● TASK STATEMENT:
All lines in the data below carrying the string "CsCl" are to be located and copied.

*** Opening of PROVIDED MATERIAL ***

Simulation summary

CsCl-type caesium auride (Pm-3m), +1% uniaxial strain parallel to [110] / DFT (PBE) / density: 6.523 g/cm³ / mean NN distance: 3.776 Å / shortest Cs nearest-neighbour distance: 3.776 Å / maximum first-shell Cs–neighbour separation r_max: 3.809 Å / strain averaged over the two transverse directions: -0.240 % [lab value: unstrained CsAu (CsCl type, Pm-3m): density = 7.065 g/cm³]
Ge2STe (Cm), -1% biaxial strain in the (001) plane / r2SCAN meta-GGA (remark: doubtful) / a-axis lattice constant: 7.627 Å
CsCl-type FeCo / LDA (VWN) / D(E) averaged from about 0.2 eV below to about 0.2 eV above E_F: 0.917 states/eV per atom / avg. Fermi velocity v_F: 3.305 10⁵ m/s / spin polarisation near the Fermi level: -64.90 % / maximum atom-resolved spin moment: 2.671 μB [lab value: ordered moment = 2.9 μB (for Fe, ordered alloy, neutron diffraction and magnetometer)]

*** Close of PROVIDED MATERIAL ***

● SOLUTION FOR THIS EXERCISE:
CsCl-type caesium auride (Pm-3m), +1% uniaxial strain parallel to [110] / DFT (PBE) / density: 6.523 g/cm³ / mean NN distance: 3.776 Å / shortest Cs nearest-neighbour distance: 3.776 Å / maximum first-shell Cs–neighbour separation r_max: 3.809 Å / strain averaged over the two transverse directions: -0.240 % [lab value: unstrained CsAu (CsCl type, Pm-3m): density = 7.065 g/cm³]
CsCl-type FeCo / LDA (VWN) / D(E) averaged from about 0.2 eV below to about 0.2 eV above E_F: 0.917 states/eV per atom / avg. Fermi velocity v_F: 3.305 10⁵ m/s / spin polarisation near the Fermi level: -64.90 % / maximum atom-resolved spin moment: 2.671 μB [lab value: ordered moment = 2.9 μB (for Fe, ordered alloy, neutron diffraction and magnetometer)]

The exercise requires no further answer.